3. I agree with the view taken by my brother Banerji, and also in the order proposed by him. As pointed out by him in his judgment, the learned advocate for the respondent based much of his argument upon the case of Panna v. Nasir Husain Weekly Notes 1902, p. 60. I was one of the judges who decided that case, and as the result of the further argument addressed to us in this case I think that the view taken in that appeal is open to question. It will, however, be sufficient to consider this when a case similar to that arises. In the present case, as pointed out by my brother Banerji, the occupation of the house by the defendant was and is appurtenant to his agricultural holding, and so long as the holding subsists, he is, in the absence of any provision to the contrary, entitled to occupy the house until the agricultural holding is determined.
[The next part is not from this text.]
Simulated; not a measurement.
{"property": "migration barrier of a dopant or an impurity", "host": "W", "host_structure": "bcc", "guest": "In", "defect": "In on a site of W, paired with a vacancy of W", "definition": "The highest point of the lowest path that was found on which the guest can travel without end in at least one direction, counted from the defect's lowest form (a form is a relaxed local minimum). As for diffusion in equilibrium, the path needn't pass through that form, though a guest that starts there has to get out of it first. Only paths on which the vacancy stays within 4.5 Å of the guest's site count, so the path has any way that the vacancy needs round the guest as well as their exchange. It leaves out the energy to form the vacancy.", "method": "Plane-wave PAW DFT in our DFT code, on the host's r²SCAN lattice, with the supercell fixed and all atoms free. Forms were relaxed from many starts and joined by climbing-image elastic bands, in r²SCAN at 420 eV, in 128 sites with 2×2×2 k-points. In all it took 11 relaxations and 11 bands in r²SCAN. r²SCAN's barrier is from single points on the deciding structures, at 520 eV with 4×4×4 k-points. It has no spin polarisation. There is no zero-point, thermal, spin–orbit or added dispersion term.", "known_errors": "r²SCAN missed 10 measured activation energies of solutes in Cu and Al by 0.23 eV on average (at worst 0.56 too low). No other host was checked. The search can miss a lower form or path. A second one, with other random starts and twice the effort, moved 3 of 97 barriers by over 0.1 eV. VASP, on the same structures, came within 0.02 eV of 18 r²SCAN barriers of closed-shell defects in hosts with a gap, on average, and 0.11 at worst.", "migration_barrier_eV": {"r2SCAN": 2.23}, "r2SCAN_barrier_is_for_travel": "in all three dimensions", "highest_hop_in_which_the_guest_moves": {"top_over_the_lowest_form_eV": {"r2SCAN": 0.52}, "top_over_its_own_lower_end_in_r2SCAN_as_relaxed_eV": 0.53}, "diffusion_by_thermal_vacancies": {"about": "The activation energy is the formation energy, less the binding (positive if they attract), plus the migration barrier, all in r²SCAN.", "r2SCAN_vacancy_formation_eV": 3.67, "r2SCAN_binding_of_the_lowest_pair_eV": 0.78, "r2SCAN_activation_energy_eV": 5.12}, "directions": {"about": "These are r²SCAN's as relaxed, and those by extent count from form A. Directions and planes are in the conventional cell, and stand for their equivalents, which together may span more dimensions than one path does. All but the lowest had a lighter search, and so are upper bounds.", "r2SCAN_barriers_by_extent_of_travel_eV": {"in all three dimensions": 2.06}}, "path": {"about": "Structures and energies here are r²SCAN's as relaxed, before the final single points, and energies count from form A. A letter stands for all of a form's copies by symmetry, and a hop may be taken either way. Up to five of the lowest forms are listed, with those on the path. Other atoms than those named may lie well off their sites.", "forms": {"A": {"r2SCAN_energy_eV": 0.0, "is": "In 0.3 Å from a site of W, with a site of W empty 2.7 Å from its own. Nearest to the guest are 10 W at 2.75 to 3.05 Å and 3 W at 3.33 Å."}, "B": {"r2SCAN_energy_eV": 0.76, "is": "In on a site of W, with a site of W empty 4.5 Å from its own. Nearest to the guest are 8 W at 2.81 to 2.82 Å and 6 W at 3.14 to 3.17 Å."}, "C": {"r2SCAN_energy_eV": 0.86, "is": "In on a site of W, with a site of W empty 3.2 Å from its own. Nearest to the guest are 8 W at 2.79 to 2.84 Å and 5 W at 3.14 to 3.21 Å."}}, "hops": [{"hop": 1, "between": ["A", "B"], "largest_moves": "W by 2.7 Å", "r2SCAN_energies_along_it_eV": [0.0, 0.71, 1.71, 1.95, 2.06, 1.78, 1.22, 0.76], "is_the_highest": true}, {"hop": 2, "between": ["A", "A"], "largest_moves": "In by 2.1 Å", "r2SCAN_energies_along_it_eV": [0.0, 0.3, 0.53, 0.49, 0.15, 0.0]}], "a_sequence_of_hops_that_repeats": [1, 1, 2], "at_the_highest_saddle": "Nearest to the guest are 14 W at 2.77 to 3.27 Å."}, "r2SCAN_as_relaxed_by_sites_in_the_supercell_eV": {"128": 2.06}, "structures": {"about": "The cells are the host's r²SCAN ones. The atoms are those within 4.5 Å of the guest, in Å from it, as r²SCAN relaxed them. The saddle needn't lie beside the lowest form.", "space_group": "Im-3m (229)", "conventional_cell_ang": [[3.169, 0.0, 0.0], [0.0, 3.169, 0.0], [0.0, 0.0, 3.169]], "supercell_ang": [[0.0, 12.676, 0.0], [12.676, 0.0, 0.0], [0.0, 0.0, -12.676]], "lowest_form": ["In 0.00 0.00 0.00", "W 1.46 -1.82 -1.46", "W 1.46 1.46 1.82", "W -1.82 1.46 -1.46", "W -1.77 -1.77 -1.43", "W 1.43 -1.77 1.77", "W -1.77 1.43 1.77", "W 2.98 -0.17 0.17", "W -0.17 -0.17 -2.98", "W -0.17 2.98 0.17", "W -1.76 -1.76 1.76", "W -0.18 -3.32 0.18", "W -0.18 -0.17 3.32", "W -3.32 -0.17 0.17", "W 2.98 -0.17 -2.98", "W 2.98 2.98 0.17", "W -0.17 2.98 -2.98"], "highest_saddle": ["In 0.00 0.00 0.00", "W 1.51 -1.75 -1.51", "W 1.53 1.53 1.74", "W -1.75 1.53 -1.53", "W -1.71 1.50 1.71", "W 1.50 -1.71 1.74", "W -1.74 -1.71 -1.50", "W -1.71 -1.70 1.71", "W -0.09 3.04 0.09", "W -0.17 -0.13 -3.08", "W 3.08 -0.14 0.17", "W 2.11 0.88 -2.11", "W -0.11 -3.25 0.11", "W -0.11 -0.10 3.26", "W -3.26 -0.10 0.11", "W -0.09 3.04 -3.05", "W 3.05 3.04 0.09", "W -0.12 -3.28 -3.06", "W 3.06 -3.28 0.12"]}, "warnings_in_any_run_including_those_set_aside": {"cutoff_below_recommended": "The cutoff of 420 eV is below the recommended 500 eV.", "neb_electronic_states": "The barrier may be based on energies from two different electronic states."}, "run_times": ["a stretch of the search, which is many r²SCAN relaxations and elastic bands, in our DFT code, 2 runs (127 atoms): 2,223 to 6,208 s each on 32 vCPUs (AMD EPYC).", "r²SCAN single point, at the higher cutoff and on the finer mesh, in our DFT code, 3 runs (127 atoms): 319 to 357 s each on 16 vCPUs (AMD EPYC).", "r²SCAN single point, at the higher cutoff and on the finer mesh, in our DFT code, 3 runs (127 atoms): 351 to 507 s each on 32 vCPUs (AMD EPYC).", "r²SCAN relaxation and single point of a cell without the pair, in our DFT code, 3 runs (127 to 128 atoms): 449 to 508 s each on 16 vCPUs (AMD EPYC).", "r²SCAN relaxation and single point of a cell without the pair, in our DFT code, 3 runs (127 to 128 atoms): 595 to 635 s each on 32 vCPUs (AMD EPYC)."]}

4. I agree with my learned colleagues in thinking that the appeal must succeed.
5. The appellant is an occupancy tenant in the village of Dharihal. In a partition made at the instance of the co-sharers, his agricultural holding fell to one co-sharer, whilst the site of the house in which he and his predecessors in title had lived for at least forty years fell to the lot of another co-sharer, namely, the plaintiff respondent. The latter demanded ground rent from the appellant for the site of the house, and on the appellant's refusal to pay, instituted the suit out of which this appeal arises, asking that the defendant be ejected from the site and ordered to remove the materials of the house within a time to be fixed by the Court, or that the plaintiff may be given possession of those materials at a price to be fixed by the Court. The Munsif dismissed the suit. On appeal it was decreed by the District Judge. The defendant comes here in second appeal.
6. It is clear that the demand of the plaintiff for ground rent was not based on any contract to pay ground rent. The amount of rent which the plaintiff demanded was, it is true, not a large amount, but it was an amount arbitrarily fixed by him. In my opinion the onus lies on him to prove that he is entitled to demand ground rent from the defendant, and this he has failed to discharge.
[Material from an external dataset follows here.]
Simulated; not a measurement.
{"formula": "Na2Ba6Mn2Ta2O17", "space_group": "P-3m1", "property": "relaxed structure and formation energy", "method": {"name": "r²SCAN+U (U = 1.7 eV on Mn)", "program": "dft", "known_error": "On oxides and halides with a U in our tests, it missed measured formation enthalpies by 0.03 eV per atom and volumes by 1% on average. Its competing phases and elements may have used any of our builds. Put on one zero, their energies agreed within 0.13 meV per atom in nine of ten, but about one magnetic run in fifty ended in another state."}, "notes": ["A learned potential took the relaxation's first steps, and DFT finished it. No distortion of lower symmetry was looked for, except any that an order of spins or orbitals brings, so the crystal may be unstable against one.", "The values with spin–orbit coupling rest on a further run, with no atom moved and the spins started along c. All the others leave it out.", "The hull is built from a list of measured and predicted phases of these elements, in the same method. Most of those were relaxed by a learned potential and then loosely by DFT, which in a few left the potential's cell as it was.", "The energies of the metals with a U, and of O₂, F₂ and Cl₂, each have a shift that is fitted to measured formation enthalpies.", "A label such as Ba1 counts that element's sites, in the structure's order.", "In our tests on oxides, the gap in r²SCAN with a U missed measured ones by 0.5 eV on average, and was about as often too wide as too narrow.", "r²SCAN+U can choose the wrong magnetic order, or give one to a crystal that really has none."], "caution": "Some of these results are doubtful; see the notes after them.", "structure": {"cell": {"a": 5.85, "c": 14.77}, "sites": [["Na", "2c", 0, 0, 0.2478], ["Ba", "1a", 0, 0, 0], ["Ba", "1b", 0, 0, 0.5], ["Ba", "2d", "1/3", "2/3", 0.1568], ["Ba", "2d", "1/3", "2/3", 0.6862], ["Mn", "2d", "1/3", "2/3", 0.396], ["Ta", "2d", "1/3", "2/3", 0.9147], ["O", "2d", "1/3", "2/3", 0.5087], ["O", "3e", 0.5, 0, 0], ["O", "6i", 0.1778, 0.8222, 0.3531], ["O", "6i", 0.1772, 0.8228, 0.8427]], "relaxed_in": "r²SCAN+U (U = 1.7 eV on Mn)", "before_relaxation": {"source": "a calculated one from the Open Quantum Materials Database", "space_group": "P-3m1", "cell": {"a": 5.84, "c": 14.782}, "sites": [["Na", "2c", 0, 0, 0.2486], ["Ba", "1a", 0, 0, 0], ["Ba", "1b", 0, 0, 0.5], ["Ba", "2d", "1/3", "2/3", 0.1584], ["Ba", "2d", "1/3", "2/3", 0.6868], ["Mn", "2d", "1/3", "2/3", 0.3968], ["Ta", "2d", "1/3", "2/3", 0.9149], ["O", "2d", "1/3", "2/3", 0.5109], ["O", "3e", 0.5, 0, 0], ["O", "6i", 0.1759, 0.8241, 0.3527], ["O", "6i", 0.176, 0.824, 0.8422]]}}, "values": {"formation_energy_eV_per_atom": -2.828, "energy_above_hull_meV_per_atom": 0, "band_gap_eV": 2.21, "gap_is_direct": false, "least_direct_gap_eV": 2.28, "density_g_per_cm3": 6.12, "volume_Å3_per_atom": 15.09, "magnetic_order": "ferromagnetic", "kind_of_order_is_decided_in_this_method": false, "net_moment_μB_per_formula_unit": 4.0, "formation_energy_with_spin_orbit_eV_per_atom": -2.827, "band_gap_with_spin_orbit_eV": 2.18, "dimensions_of_bonding": 3, "is_polar": false, "nearest_neighbours_Å": {"Mn–O": 1.66, "Ta–O": 1.91, "Na–O": 2.24, "Ba–O": 2.62}, "neighbours": {"Na": "6 O (3 at 2.24 and 3 at 2.38 Å) [NaO₆ octahedron, angles 82 to 95°]", "Ba1": "12 O (6 at 2.92 and 6 at 2.94 Å) [BaO₁₂ cuboctahedron]", "Ba2": "12 O (6 at 2.82 and 6 at 3.38 Å)", "Ba3": "12 O (3 at 2.87, 6 at 2.93 and 3 at 3.30 Å) [BaO₁₂ cuboctahedron]", "Ba4": "10 O (1 at 2.62, 3 at 2.80 and 6 at 2.98 Å)", "Mn": "4 O (1 at 1.66 and 3 at 1.70 Å) [MnO₄ tetrahedron]", "Ta": "6 O (3 at 1.91 and 3 at 2.11 Å) [TaO₆ octahedron, uneven bonds]", "O1": "1 Mn at 1.66 Å and 4 Ba (1 at 2.62 and 3 at 3.38 Å)", "O2": "2 Ta at 2.11 Å (180° apart) and 4 Ba (2 at 2.87 and 2 at 2.92 Å)", "O3": "1 Mn at 1.70 Å, 1 Na at 2.38 Å and 4 Ba (1 at 2.82, 2 at 2.98 and 1 at 3.30 Å)", "O4": "1 Ta at 1.91 Å, 1 Na at 2.24 Å and 4 Ba (1 at 2.80, 2 at 2.93 and 1 at 2.94 Å)"}, "shortest_distances_of_other_pairs_Å": {"Ba–Ta": 3.37, "Na–Ba": 3.51, "Ba–Mn": 3.53}, "lowest_mixture_of_other_formulas": [{"formula": "Ba4Mn3O10", "space_group": "Cmce", "share_of_atoms": 0.391, "formation_energy_eV_per_atom": -2.608, "structure_is_from": "the Materials Project"}, {"formula": "NaBa4Ta3O12", "space_group": "P6_3mc", "share_of_atoms": 0.316, "formation_energy_eV_per_atom": -3.289, "structure_is_by_analogy": true}, {"formula": "Na3TaO4", "space_group": "C2/m", "share_of_atoms": 0.126, "formation_energy_eV_per_atom": -2.595, "structure_is_by_analogy": true}, {"formula": "BaO2", "space_group": "I4/mmm", "share_of_atoms": 0.103, "formation_energy_eV_per_atom": -2.186, "structure_is_from": "the Materials Project"}, {"formula": "NaBa3TaO6", "space_group": "R-3c", "share_of_atoms": 0.063, "formation_energy_eV_per_atom": -3.066, "structure_is_from": "the Materials Project"}], "energy_above_that_mixture_meV_per_atom": -21}, "notes_on_the_results": {"notes": ["Another state ties with parallel spins, which are shown by convention.", "The lowest orders that were compared lie within 1 meV per magnetic atom of each other, so in this method the crystal would order only below about 10 K, if at all, unless other pairs of spins couple more strongly.", "Through its 6 O, Na shares faces with 8 Ba, and corners with 3 Mn and 3 Ta. Through its 10 to 12 O, each Ba shares faces with 2 to 3 Na, 6 Ba, 0 to 1 Mn and 0 to 6 Ta, edges with 0 to 6 Ba and 0 to 6 Mn, and corners with 6 to 12 Ba and 0 to 1 Mn. Through its 4 O, Mn shares a face with 1 Ba, edges with 6 Ba, and corners with 3 Na and 1 Ba. Through its 6 O, Ta shares faces with 8 Ba, and corners with 3 Na and 3 Ta (Ta–O–Ta 180°).", "The formation energy is relative to bcc Na, bcc Ba, Mn's fitted energy, bcc Ta and O₂'s fitted energy.", "Another structure of this formula, one from the Materials Project in space group P6_3/mmc, lies 20 meV per atom above the crystal.", "The magnetic order is undecided, since the lowest states are too close to rank with confidence.", "The gap depends on the order: in r²SCAN+U and on the same k-points, another state, with opposed spins and no net moment, has a gap that is 0.11 eV wider.", "Occupations of the d shells' natural orbitals, out of 1 for each spin, with U = 1.7 eV on Mn: Mn, majority 0.99 × 2, 0.49, 0.48 × 2 and minority 0.39 × 3, 0.26 × 2.", "The electrons with a U may settle in several states, and this is the lowest that a search found in this cell.", "The band gap is indirect, from Γ to L. Both edges of the gap belong to the majority spin. The least direct gap within one spin lies at a point near k = (0, 0.43, 0.03). Here k is in the reciprocal axes of the conventional cell."]}, "run_times": {"relaxation_and_ground_state": ["The learned potential PET-OMat, first guess at the structure, which DFT may not use (29 atoms): 17 s on 4 vCPUs (Intel Xeon).", "r²SCAN+U single point, 8 runs (29 atoms): from 22 s (36 k-points, light settings) to 56 s (36 k-points, spin-polarised, light settings) on 4 vCPUs (Intel Xeon), summing to 5.6 min.", "r²SCAN+U single point, 9 runs (spin-polarised): from 19 s (58 atoms, 16 k-points, light settings) to 1.9 min (58 atoms, 96 k-points) on 16 vCPUs (Intel Xeon), summing to 5.5 min.", "r²SCAN+U search for the lowest filling of the orbitals, 2 runs (29 atoms, 9 k-points, spin-polarised, light settings): 32 to 75 s each on 4 vCPUs (Intel Xeon).", "r²SCAN+U relaxation (29 atoms, 36 k-points, spin-polarised, 7 steps): 35 s on 16 vCPUs (Intel Xeon).", "r²SCAN+U single point with band energies, 4 runs (29 atoms, spin-polarised): from 35 s (36 k-points, bands at 14 k-points) to 96 s (192 k-points, bands at 22 k-points) on 16 vCPUs (Intel Xeon), summing to 5.2 min.", "r²SCAN+U+SOC single point with band energies (29 atoms, 36 k-points, bands at 14 k-points): 74 s on 16 vCPUs (Intel Xeon).", "Together these used 3.8 vCPU-hours."]}}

7. It may, I think, be taken as settled law that before the partition the zamindars as a body could neither have demanded ground rent from the defendant or his predecessor in title, nor have ejected him from his house, and I fail to see how by effecting a partition amongst themselves, they could acquire a right which they did not previously possess when the village was undivided. This view is in accordance with that expressed by Blair J., in Dharam Singh v. Bhoolar Weekly Notes 1908, p. 123 which decision was affirmed in Letters Patent Appeal.
8. If the view adopted by the learned District Judge were approved, it would place in the hands of zamindars a powerful weapon against their tenants, and would go far to nullify all the enactments of the Legislature for securing fixity of tenure to agricultural tenants.
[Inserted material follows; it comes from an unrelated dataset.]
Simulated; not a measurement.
{"formula": "AgCd2InS4", "space_group": "I-42m", "property": "piezoelectric response", "method": {"name": "r²SCAN+rVV10, from the Berry phases and stresses of strained cells, the Born charges and the vibrations at Γ, at 0 K, with the response to a field in r²SCAN", "program": "dft", "known_error": "In our tests of r²SCAN on three crystals like wurtzite, d₃₃ was 2 to 20% from the measured one, and a soft crystal's coefficients, or those whose electrons' and atoms' parts largely cancel, can be much further off."}, "notes": ["The coefficients are the independent ones of one domain, in Voigt's notation, with x along a and y in the plane of a and b. e is for a held strain, and d for a free crystal.", "The remaining notes are on the crystal's structure and ground state.", "r²SCAN+rVV10 puts Cu's and Ag's filled d levels too high, so such a compound's gap is typically 0.6 to 1.1 eV too narrow, and can close."], "structure": {"cell": {"a": 5.868, "c": 11.449}, "sites": [["Ag", "2a", 0, 0, 0], ["Cd", "4d", 0, 0.5, 0.25], ["In", "2b", 0, 0, 0.5], ["S", "8i", 0.2444, 0.2444, 0.377]], "relaxed_in": "r²SCAN+rVV10", "starting_structure": "a calculated one from the Alexandria database"}, "values": {"largest_longitudinal_e_C_per_m2": 0.4, "largest_longitudinal_d_pC_per_N": 8.9, "largest_shear_d_pC_per_N": 16.1, "size_of_hydrostatic_d_pC_per_N": 0.0, "largest_longitudinal_g_mV_m_per_N": 103, "largest_thickness_coupling_k2_percent": 2.1, "largest_shear_thickness_coupling_k2_percent": 6.6, "largest_clamped_film_e31f_C_per_m2": 0.41, "largest_harvesting_figure_GPa": 2.0, "e_C_per_m2": {"e14": -0.35, "e36": -0.33}, "d_pC_per_N": {"d14": -16.1, "d36": -14.1}, "elastic_constants_GPa": {"C11": 74.0, "C12": 58.0, "C13": 57.5, "C33": 72.1, "C44": 22.0, "C66": 23.1}}, "ground_state": {"method": "r²SCAN+rVV10", "program": "dft", "energy_above_hull_meV_per_atom": 5, "magnetic_order": "none"}, "notes_on_the_results": {"notes": ["The longitudinal e is largest in size along (x, y, z) = (0.58, 0.58, 0.58), at −0.40 C/m². Of that, +0.69 comes from the electrons with the atoms held, and −1.09 from the atoms' shifts.", "A plate's most nearly longitudinal thickness vibration has a coupling k² of up to 2.1%, with the plate's normal along (x, y, z) = (0.58, 0.58, 0.58). Along it, the static permittivity with the cell held is 9.2, and the stiffness against stretching is 93 GPa. A shear thickness vibration's k² is up to 6.6%, with the normal along the lattice's [110].", "In a film that its substrate holds in the plane, the transverse coefficient e₃₁,f, which is the charge on its faces for a stretch in the plane, is up to 0.41 C/m² in size, with the film's normal along (x, y, z) = (0.57, 0.57, 0.59). The harvesting figure e₃₁,f²/ε is up to 2.0 GPa, with the normal along (x, y, z) = (0.57, 0.57, 0.59), where the film's relative permittivity is 9.4.", "In size, the largest longitudinal d is 8.9 pC/N, along (x, y, z) = (0.58, 0.58, 0.58). The largest voltage coefficient g of a plate with electrodes on its faces, which is d over the free crystal's permittivity, both along its normal, is 103 mV m/N, along (x, y, z) = (0.58, 0.58, 0.58). The largest shear coefficient of any cut is 16.1 pC/N in size, with the field along a, and the shear in the plane normal to the field. The crystal isn't polar, so an equal pressure on all sides gives no polarisation."]}, "run_times": {"this_property": ["r²SCAN+rVV10 finite-difference Γ-point phonons with their ground state (8 atoms, 147 k-points): 80 s on 16 vCPUs (AMD EPYC).", "r²SCAN DFPT permittivity and Born charges with their ground state, 2 runs (8 atoms): 83 s (147 k-points, 256-point k-mesh for the field's response in a reduced basis) and 5.5 min (432 k-points, 1,176-point k-mesh for the field's response in a reduced basis) on 16 vCPUs (AMD EPYC).", "r²SCAN+rVV10 single point with Berry-phase polarisation, 5 runs (8 atoms, 6×6×6 k-mesh): 40 to 69 s each on 4 vCPUs (AMD EPYC), summing to 4.6 min.", "Together these used 2.5 vCPU-hours."]}}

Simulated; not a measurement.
{"formula": "Sc2NiPt2", "space_group": "Immm", "property": "orbital make-up of the electronic states", "method": {"name": "r²SCAN, with Löwdin's projections of the states", "program": "our DFT code", "known_error": "In our tests on 61 crystals, our DFT code and VASP agreed within 0.05 eV on a centre and 1 point on a share nine times in ten, but another choice of orbitals often changes a share by 10 to 60% of itself, and typically moves a centre by 0.1 eV, or by 0.3 for an early metal's d and 0.7 for a metal's p."}, "notes": ["Our DFT code projects the states on free atoms' orbitals, made orthogonal by Löwdin's method, and our own script averages over energy, so counts and shares are approximate.", "A shell's centre is the mean energy of the middle 80% of its filled states, over all its element's atoms, and its marks are the means around their 10% and 90% points. Its count includes its share of the bonds, so a formally empty shell has one too.", "Energies are from the Fermi level, and states are counted down to −12 eV, or −17 for Sc 3d. A shell may have gaps between its marks, so its centre is a mean and needn't be a level. Weight in a distant band can pull a mark far out, and the centre too.", "Densities of states are of both spins, and are converged to about 5%, except beside narrow peaks and in dips. Those at the Fermi level are averaged over about 0.1 eV, so beside a steep edge they take in its tail.", "The rest of the states lies in shells that aren't named, such as most elements' outer s, or in no orbital, as between the atoms. Most metals' empty p shells aren't projected on, so their neighbours' counts and shares take in part of that weight.", "The d shell of Sc is wide enough to take in part of the neighbours' states, so its weight in the filled states and at the Fermi level can be too high.", "These states are calculated without spin–orbit coupling, which would split Pt 5d."], "caution": "The crystal's structure or ground state is in some doubt; see the notes after the results.", "structure": {"cell": {"a": 4.14, "b": 5.482, "c": 7.632}, "sites": [["Sc", "4i", 0, 0, 0.301], ["Ni", "2b", 0, 0.5, 0.5], ["Pt", "4g", 0, 0.2605, 0]], "relaxed_in": "r²SCAN", "starting_structure": "a calculated one from the Alexandria database"}, "values": {"filled_shells": {"Sc 3d": {"electrons_per_atom": 1.8, "centre_eV": -2.78, "lower_mark_eV": -5.2, "upper_mark_eV": -0.3}, "Ni 3d": {"electrons_per_atom": 8.9, "centre_eV": -1.4, "lower_mark_eV": -3.5, "upper_mark_eV": -0.6}, "Pt 5d": {"electrons_per_atom": 9.0, "centre_eV": -4.1, "lower_mark_eV": -5.4, "upper_mark_eV": -2.1}}, "states_at_the_fermi_level_per_eV_per_atom": 0.91, "mean_states_per_eV_per_atom_in_ranges_from_the_fermi_level": {"−1.5 to 0 eV": 1.22, "−0.3 to 0 eV": 0.78, "0 to 0.3 eV": 0.85, "0 to 1.5 eV": 0.87}, "shares_at_the_fermi_level_percent": {"Sc 3d": 39, "Ni 3d": 28, "Pt 5d": 12, "the rest": 21}, "states_at_the_fermi_level_per_eV_per_atom_of_its_element": {"Sc 3d": 0.9, "Ni 3d": 1.25, "Pt 5d": 0.28}}, "ground_state": {"method": "r²SCAN", "program": "our DFT code", "energy_above_hull_meV_per_atom": 105, "magnetic_order": "ferromagnetic", "kind_of_order_is_decided_in_this_method": false}, "notes_on_the_results": {"notes": ["Within 1.5 eV of the Fermi level the density of states, per eV and atom and averaged over about 0.1 eV, is highest (2.34) at −1.10 eV. It stays above half of that from −1.68 to −0.88 eV, which reaches beyond those 1.5 eV. Within 1.5 eV of the Fermi level it is lowest (0.57) at +0.80 eV.", "The remaining notes are on the crystal's structure and ground state.", "The magnetic order is undecided, since the lowest states are too close to rank with confidence. DFT often gives a metal weak moments that the real one lacks, so this one's may not be real."]}, "run_times": {"this_property": ["Our DFT code, r²SCAN single point with density of states, 3 runs (5 atoms, 20×20×20 k-mesh for the density of states, spin-polarised): from 59 s (11×11×11 k-mesh) to 2.3 min (16×16×16 k-mesh) on 16 vCPUs (AMD EPYC), summing to 4.3 min."]}}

9. I may add that I entirely agree with my brother Banerji in his observations regarding the case of Panna v. Nazir Husain Weekly Notes 1902, p. 60, relied on by the learned advocate for the respondent. With all respect for the learned Judges who decided that case, I do not think the decision was right.
10. The appeal is decreed, the decree of the Court below is set aside, and that of the Court of first instance restored with costs both here and in the Court below.